** Text excerpt follows **

Re: walsender timeout on logical replication set

From: Amit Kapila <amit(dot)kapila16(at)gmail(dot)com>
To: Kyotaro Horiguchi <horikyota(dot)ntt(at)gmail(dot)com>
Cc: abhishek(dot)bhola(at)japannext(dot)co(dot)jp, PostgreSQL Hackers <pgsql-hackers(at)lists(dot)postgresql(dot)org>
Subject: Re: walsender timeout on logical replication set
Date: 2021-09-17 10:16:48
Message-ID: CAA4eK1KK4bmTx6A6TGkcaESwzQfxgOvafdLtFfSoCsY6jwWfzg@mail.gmail.com
Views: Raw Message | Whole Thread | Download mbox | Resend email
Thread:
Lists: pgsql-hackers

On Fri, Sep 17, 2021 at 12:48 PM Kyotaro Horiguchi
<horikyota(dot)ntt(at)gmail(dot)com> wrote:
>
> Thank you vary much for coming in!
>
> At Fri, 17 Sep 2021 10:18:11 +0530, Amit Kapila <amit(dot)kapila16(at)gmail(dot)com> wrote in
> > On Mon, Sep 13, 2021 at 7:01 AM Kyotaro Horiguchi
> > <horikyota(dot)ntt(at)gmail(dot)com> wrote:
> > >
> > > Hello.
> > >
> > > As reported in [1] it seems that walsender can suffer timeout in
> > > certain cases. It is not clearly confirmed, but I suspect that
> > > there's the case where LogicalRepApplyLoop keeps running the innermost
> > > loop without receiving keepalive packet for longer than
> > > wal_sender_timeout (not wal_receiver_timeout).
> >
> > Why is that happening? In the previous investigation in this area [1]
> > your tests revealed that after reading a WAL page, we always send keep
> > alive, so even if the transaction is large, we should send some
> > keepalive in-between.

** End of Text excerpt **

What the task requires: In the email about the walsender timeout, what did the tests from the previous investigation reveal always happens after a WAL page is read?

** Record excerpts follows **

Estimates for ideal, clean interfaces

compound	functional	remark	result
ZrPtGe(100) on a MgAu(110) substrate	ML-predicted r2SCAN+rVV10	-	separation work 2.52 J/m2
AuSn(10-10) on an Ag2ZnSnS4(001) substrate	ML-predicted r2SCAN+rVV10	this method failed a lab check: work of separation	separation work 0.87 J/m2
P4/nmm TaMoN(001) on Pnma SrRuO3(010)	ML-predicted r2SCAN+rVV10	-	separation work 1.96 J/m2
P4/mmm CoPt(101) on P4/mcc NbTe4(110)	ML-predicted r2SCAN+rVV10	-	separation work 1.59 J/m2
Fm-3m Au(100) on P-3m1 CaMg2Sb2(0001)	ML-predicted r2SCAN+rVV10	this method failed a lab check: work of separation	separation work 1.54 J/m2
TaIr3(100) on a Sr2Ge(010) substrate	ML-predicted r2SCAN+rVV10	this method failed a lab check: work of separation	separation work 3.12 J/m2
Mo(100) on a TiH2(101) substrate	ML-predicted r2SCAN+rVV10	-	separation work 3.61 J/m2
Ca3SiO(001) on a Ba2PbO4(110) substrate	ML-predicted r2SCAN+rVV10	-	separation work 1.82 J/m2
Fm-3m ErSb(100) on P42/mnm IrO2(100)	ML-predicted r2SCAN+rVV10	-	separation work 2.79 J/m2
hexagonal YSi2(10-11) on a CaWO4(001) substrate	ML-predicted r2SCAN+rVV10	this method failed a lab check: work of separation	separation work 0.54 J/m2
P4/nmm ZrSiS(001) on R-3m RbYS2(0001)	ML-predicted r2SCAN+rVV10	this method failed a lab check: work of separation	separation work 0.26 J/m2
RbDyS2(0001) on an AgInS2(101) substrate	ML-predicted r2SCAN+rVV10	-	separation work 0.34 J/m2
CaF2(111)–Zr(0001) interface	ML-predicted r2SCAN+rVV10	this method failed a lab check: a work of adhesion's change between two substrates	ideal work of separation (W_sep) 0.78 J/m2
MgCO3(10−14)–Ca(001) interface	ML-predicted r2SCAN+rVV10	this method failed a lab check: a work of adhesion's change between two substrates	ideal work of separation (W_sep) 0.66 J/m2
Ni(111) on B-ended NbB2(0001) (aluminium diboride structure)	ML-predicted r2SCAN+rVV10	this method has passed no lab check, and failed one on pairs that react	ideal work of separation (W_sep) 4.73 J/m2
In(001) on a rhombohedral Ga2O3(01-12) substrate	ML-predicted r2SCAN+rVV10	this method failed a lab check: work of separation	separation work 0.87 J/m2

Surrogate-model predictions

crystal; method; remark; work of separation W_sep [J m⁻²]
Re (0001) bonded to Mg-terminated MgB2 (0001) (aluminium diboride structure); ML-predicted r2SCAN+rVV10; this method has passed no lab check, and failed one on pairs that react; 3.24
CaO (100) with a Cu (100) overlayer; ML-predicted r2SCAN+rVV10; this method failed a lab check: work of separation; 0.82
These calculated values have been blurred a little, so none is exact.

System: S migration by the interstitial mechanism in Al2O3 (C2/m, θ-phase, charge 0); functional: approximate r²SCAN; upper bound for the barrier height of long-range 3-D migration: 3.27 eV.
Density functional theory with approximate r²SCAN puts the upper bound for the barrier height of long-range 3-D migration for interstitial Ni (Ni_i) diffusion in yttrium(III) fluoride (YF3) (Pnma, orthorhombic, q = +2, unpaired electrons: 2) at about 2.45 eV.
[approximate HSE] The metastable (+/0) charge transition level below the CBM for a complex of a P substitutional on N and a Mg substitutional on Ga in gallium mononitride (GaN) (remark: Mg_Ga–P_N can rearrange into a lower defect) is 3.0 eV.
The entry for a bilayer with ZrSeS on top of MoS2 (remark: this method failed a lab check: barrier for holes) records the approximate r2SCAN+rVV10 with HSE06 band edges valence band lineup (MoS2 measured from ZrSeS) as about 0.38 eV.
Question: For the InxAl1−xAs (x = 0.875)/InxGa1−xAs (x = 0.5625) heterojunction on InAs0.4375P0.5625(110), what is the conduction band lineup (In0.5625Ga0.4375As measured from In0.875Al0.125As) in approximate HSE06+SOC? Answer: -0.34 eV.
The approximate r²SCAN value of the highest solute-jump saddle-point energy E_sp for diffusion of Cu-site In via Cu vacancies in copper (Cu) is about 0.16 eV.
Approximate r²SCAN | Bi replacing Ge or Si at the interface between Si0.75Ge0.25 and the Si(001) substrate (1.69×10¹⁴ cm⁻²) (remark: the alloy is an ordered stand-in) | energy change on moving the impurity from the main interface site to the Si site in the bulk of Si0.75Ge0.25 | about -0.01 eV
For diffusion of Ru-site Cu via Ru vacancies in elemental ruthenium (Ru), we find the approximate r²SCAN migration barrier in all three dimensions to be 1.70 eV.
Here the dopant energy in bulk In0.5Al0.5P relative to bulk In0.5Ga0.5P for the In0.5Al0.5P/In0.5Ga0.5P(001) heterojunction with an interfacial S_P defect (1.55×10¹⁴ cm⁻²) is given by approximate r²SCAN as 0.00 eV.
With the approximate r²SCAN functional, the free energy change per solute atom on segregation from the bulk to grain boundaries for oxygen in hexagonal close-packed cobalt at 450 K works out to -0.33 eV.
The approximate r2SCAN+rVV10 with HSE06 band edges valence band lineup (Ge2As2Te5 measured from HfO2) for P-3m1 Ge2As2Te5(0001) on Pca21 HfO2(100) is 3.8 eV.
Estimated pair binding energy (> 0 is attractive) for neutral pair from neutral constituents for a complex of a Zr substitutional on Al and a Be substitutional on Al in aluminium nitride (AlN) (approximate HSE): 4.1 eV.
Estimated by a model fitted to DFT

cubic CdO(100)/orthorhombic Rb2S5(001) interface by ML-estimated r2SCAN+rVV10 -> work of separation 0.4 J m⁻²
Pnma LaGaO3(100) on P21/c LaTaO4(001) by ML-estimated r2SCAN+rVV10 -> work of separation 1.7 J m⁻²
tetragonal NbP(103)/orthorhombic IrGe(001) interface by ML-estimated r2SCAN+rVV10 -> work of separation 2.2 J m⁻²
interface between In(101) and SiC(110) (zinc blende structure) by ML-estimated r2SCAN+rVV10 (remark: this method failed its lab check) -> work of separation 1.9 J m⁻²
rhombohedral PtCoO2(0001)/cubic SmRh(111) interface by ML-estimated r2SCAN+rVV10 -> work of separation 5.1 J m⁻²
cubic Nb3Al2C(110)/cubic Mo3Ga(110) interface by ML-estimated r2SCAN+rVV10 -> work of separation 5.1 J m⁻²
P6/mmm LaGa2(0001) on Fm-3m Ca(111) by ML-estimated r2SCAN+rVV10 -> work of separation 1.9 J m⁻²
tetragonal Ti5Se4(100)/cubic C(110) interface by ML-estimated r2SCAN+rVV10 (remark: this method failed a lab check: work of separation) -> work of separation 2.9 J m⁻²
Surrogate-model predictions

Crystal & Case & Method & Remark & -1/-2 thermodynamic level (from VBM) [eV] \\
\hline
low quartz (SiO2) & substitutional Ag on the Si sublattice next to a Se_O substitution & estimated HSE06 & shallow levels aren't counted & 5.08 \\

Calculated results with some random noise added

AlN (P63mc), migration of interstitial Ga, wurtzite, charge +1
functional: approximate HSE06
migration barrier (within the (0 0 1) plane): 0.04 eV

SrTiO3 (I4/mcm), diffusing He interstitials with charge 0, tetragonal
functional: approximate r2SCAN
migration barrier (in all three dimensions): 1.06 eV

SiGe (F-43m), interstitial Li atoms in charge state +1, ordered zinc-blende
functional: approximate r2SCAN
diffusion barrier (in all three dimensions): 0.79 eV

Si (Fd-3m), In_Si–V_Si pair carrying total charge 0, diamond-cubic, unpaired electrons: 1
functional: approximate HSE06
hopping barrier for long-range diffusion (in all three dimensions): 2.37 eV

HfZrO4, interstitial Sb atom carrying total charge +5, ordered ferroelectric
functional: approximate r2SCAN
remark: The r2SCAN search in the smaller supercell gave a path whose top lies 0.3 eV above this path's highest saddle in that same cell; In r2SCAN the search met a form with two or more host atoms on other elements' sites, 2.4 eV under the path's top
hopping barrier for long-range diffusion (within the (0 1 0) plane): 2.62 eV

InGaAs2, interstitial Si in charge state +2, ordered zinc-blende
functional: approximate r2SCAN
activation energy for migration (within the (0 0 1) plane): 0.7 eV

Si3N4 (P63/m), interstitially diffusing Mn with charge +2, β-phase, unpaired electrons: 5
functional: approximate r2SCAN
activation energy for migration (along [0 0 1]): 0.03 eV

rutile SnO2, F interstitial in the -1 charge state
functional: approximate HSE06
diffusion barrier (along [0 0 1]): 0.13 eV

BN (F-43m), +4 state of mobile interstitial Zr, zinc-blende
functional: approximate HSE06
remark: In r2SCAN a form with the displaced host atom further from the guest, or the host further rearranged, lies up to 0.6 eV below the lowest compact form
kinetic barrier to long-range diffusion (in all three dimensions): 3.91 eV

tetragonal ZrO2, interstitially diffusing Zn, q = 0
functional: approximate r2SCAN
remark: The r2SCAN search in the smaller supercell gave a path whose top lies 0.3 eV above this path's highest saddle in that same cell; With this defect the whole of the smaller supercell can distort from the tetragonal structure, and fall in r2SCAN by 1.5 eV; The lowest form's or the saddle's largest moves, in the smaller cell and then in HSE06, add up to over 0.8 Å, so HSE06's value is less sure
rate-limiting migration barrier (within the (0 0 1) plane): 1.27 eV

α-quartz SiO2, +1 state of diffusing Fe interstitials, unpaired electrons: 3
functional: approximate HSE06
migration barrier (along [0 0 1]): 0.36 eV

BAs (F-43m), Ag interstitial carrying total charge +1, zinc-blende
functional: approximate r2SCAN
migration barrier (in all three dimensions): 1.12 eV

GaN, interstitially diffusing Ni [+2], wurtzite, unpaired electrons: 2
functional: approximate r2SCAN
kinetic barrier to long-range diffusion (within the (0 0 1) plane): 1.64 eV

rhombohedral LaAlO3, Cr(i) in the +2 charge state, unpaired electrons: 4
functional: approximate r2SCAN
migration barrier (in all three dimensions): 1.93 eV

** End of Record excerpts **
** Record excerpts follows **

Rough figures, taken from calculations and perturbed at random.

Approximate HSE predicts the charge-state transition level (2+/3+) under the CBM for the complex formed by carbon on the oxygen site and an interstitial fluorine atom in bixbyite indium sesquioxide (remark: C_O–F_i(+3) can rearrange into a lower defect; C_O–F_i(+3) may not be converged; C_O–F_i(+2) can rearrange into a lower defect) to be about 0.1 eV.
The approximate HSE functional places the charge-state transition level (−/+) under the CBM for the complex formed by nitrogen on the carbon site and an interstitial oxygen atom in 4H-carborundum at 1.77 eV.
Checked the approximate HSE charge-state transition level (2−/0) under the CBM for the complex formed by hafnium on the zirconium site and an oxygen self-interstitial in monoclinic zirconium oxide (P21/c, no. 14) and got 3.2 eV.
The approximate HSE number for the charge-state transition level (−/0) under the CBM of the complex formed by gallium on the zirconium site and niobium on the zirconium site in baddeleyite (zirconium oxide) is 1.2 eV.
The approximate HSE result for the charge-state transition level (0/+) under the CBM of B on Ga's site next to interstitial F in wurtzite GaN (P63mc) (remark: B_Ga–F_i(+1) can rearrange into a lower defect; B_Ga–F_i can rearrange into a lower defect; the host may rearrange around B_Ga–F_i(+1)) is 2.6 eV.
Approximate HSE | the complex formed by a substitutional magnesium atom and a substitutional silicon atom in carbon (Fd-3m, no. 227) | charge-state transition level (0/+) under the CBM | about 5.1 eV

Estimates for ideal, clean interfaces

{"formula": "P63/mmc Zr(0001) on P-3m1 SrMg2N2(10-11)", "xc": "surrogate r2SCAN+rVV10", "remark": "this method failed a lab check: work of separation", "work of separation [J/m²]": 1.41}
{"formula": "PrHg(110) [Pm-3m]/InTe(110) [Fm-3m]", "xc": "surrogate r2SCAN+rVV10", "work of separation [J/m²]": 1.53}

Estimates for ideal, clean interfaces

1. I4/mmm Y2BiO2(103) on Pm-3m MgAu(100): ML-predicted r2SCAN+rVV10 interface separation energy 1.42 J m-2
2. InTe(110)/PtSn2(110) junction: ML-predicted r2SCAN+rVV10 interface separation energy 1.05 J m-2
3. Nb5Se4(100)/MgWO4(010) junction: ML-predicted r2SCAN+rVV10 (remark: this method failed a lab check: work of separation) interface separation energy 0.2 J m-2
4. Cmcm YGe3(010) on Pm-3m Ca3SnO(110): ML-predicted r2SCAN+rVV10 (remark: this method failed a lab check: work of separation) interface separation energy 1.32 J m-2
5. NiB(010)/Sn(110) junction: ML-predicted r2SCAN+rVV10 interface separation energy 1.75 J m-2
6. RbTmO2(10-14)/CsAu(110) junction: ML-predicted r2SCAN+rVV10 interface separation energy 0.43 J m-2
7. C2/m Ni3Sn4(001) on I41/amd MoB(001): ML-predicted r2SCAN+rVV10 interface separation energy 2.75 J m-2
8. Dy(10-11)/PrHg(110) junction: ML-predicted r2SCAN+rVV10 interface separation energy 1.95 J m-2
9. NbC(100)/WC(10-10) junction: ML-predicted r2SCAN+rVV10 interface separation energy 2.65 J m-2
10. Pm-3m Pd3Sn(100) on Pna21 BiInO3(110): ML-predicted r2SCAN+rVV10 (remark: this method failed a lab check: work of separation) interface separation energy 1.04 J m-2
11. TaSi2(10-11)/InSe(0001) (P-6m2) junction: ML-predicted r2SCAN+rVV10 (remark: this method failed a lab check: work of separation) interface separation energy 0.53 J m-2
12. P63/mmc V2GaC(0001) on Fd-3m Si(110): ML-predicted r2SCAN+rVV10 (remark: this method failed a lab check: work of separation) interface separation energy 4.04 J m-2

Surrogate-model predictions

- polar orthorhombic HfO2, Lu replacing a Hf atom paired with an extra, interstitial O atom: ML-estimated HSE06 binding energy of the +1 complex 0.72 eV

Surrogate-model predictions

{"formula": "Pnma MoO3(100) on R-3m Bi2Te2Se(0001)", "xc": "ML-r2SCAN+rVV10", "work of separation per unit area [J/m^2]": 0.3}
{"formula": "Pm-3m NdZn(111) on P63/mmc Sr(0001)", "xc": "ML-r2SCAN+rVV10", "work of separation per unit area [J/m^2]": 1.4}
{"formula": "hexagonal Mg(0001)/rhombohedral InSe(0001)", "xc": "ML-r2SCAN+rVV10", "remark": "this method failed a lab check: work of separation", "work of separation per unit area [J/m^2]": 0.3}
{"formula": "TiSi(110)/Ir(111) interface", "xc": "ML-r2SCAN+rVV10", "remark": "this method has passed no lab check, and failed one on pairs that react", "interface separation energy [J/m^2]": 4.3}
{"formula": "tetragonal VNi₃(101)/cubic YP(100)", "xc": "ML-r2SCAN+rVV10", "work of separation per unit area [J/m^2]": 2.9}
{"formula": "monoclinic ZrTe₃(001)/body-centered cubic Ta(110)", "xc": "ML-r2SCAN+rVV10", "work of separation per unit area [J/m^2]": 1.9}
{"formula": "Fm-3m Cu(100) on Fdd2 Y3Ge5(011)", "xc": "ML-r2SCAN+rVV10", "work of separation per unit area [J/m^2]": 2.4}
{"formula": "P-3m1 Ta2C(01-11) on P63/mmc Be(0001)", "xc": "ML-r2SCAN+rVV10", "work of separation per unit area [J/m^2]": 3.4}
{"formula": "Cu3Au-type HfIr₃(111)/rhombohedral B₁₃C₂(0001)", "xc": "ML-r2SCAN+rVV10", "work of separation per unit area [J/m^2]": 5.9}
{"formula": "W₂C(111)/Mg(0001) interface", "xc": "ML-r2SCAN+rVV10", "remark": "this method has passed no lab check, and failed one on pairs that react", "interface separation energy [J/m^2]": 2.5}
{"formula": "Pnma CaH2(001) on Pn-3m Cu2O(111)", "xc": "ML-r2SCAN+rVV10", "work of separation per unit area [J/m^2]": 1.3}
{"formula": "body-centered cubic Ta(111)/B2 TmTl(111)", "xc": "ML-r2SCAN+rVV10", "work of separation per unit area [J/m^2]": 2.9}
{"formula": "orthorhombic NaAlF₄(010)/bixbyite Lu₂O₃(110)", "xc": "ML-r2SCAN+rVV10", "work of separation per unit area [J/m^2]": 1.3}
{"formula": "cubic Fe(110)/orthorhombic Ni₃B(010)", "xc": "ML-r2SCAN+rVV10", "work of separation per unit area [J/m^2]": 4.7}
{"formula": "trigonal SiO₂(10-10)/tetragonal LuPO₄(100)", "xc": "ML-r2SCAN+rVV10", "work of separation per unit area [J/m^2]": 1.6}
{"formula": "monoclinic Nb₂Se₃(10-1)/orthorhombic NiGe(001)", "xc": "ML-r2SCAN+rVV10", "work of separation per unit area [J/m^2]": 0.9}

** End of Record excerpts **

Output of the exercise: A keepalive is always sent.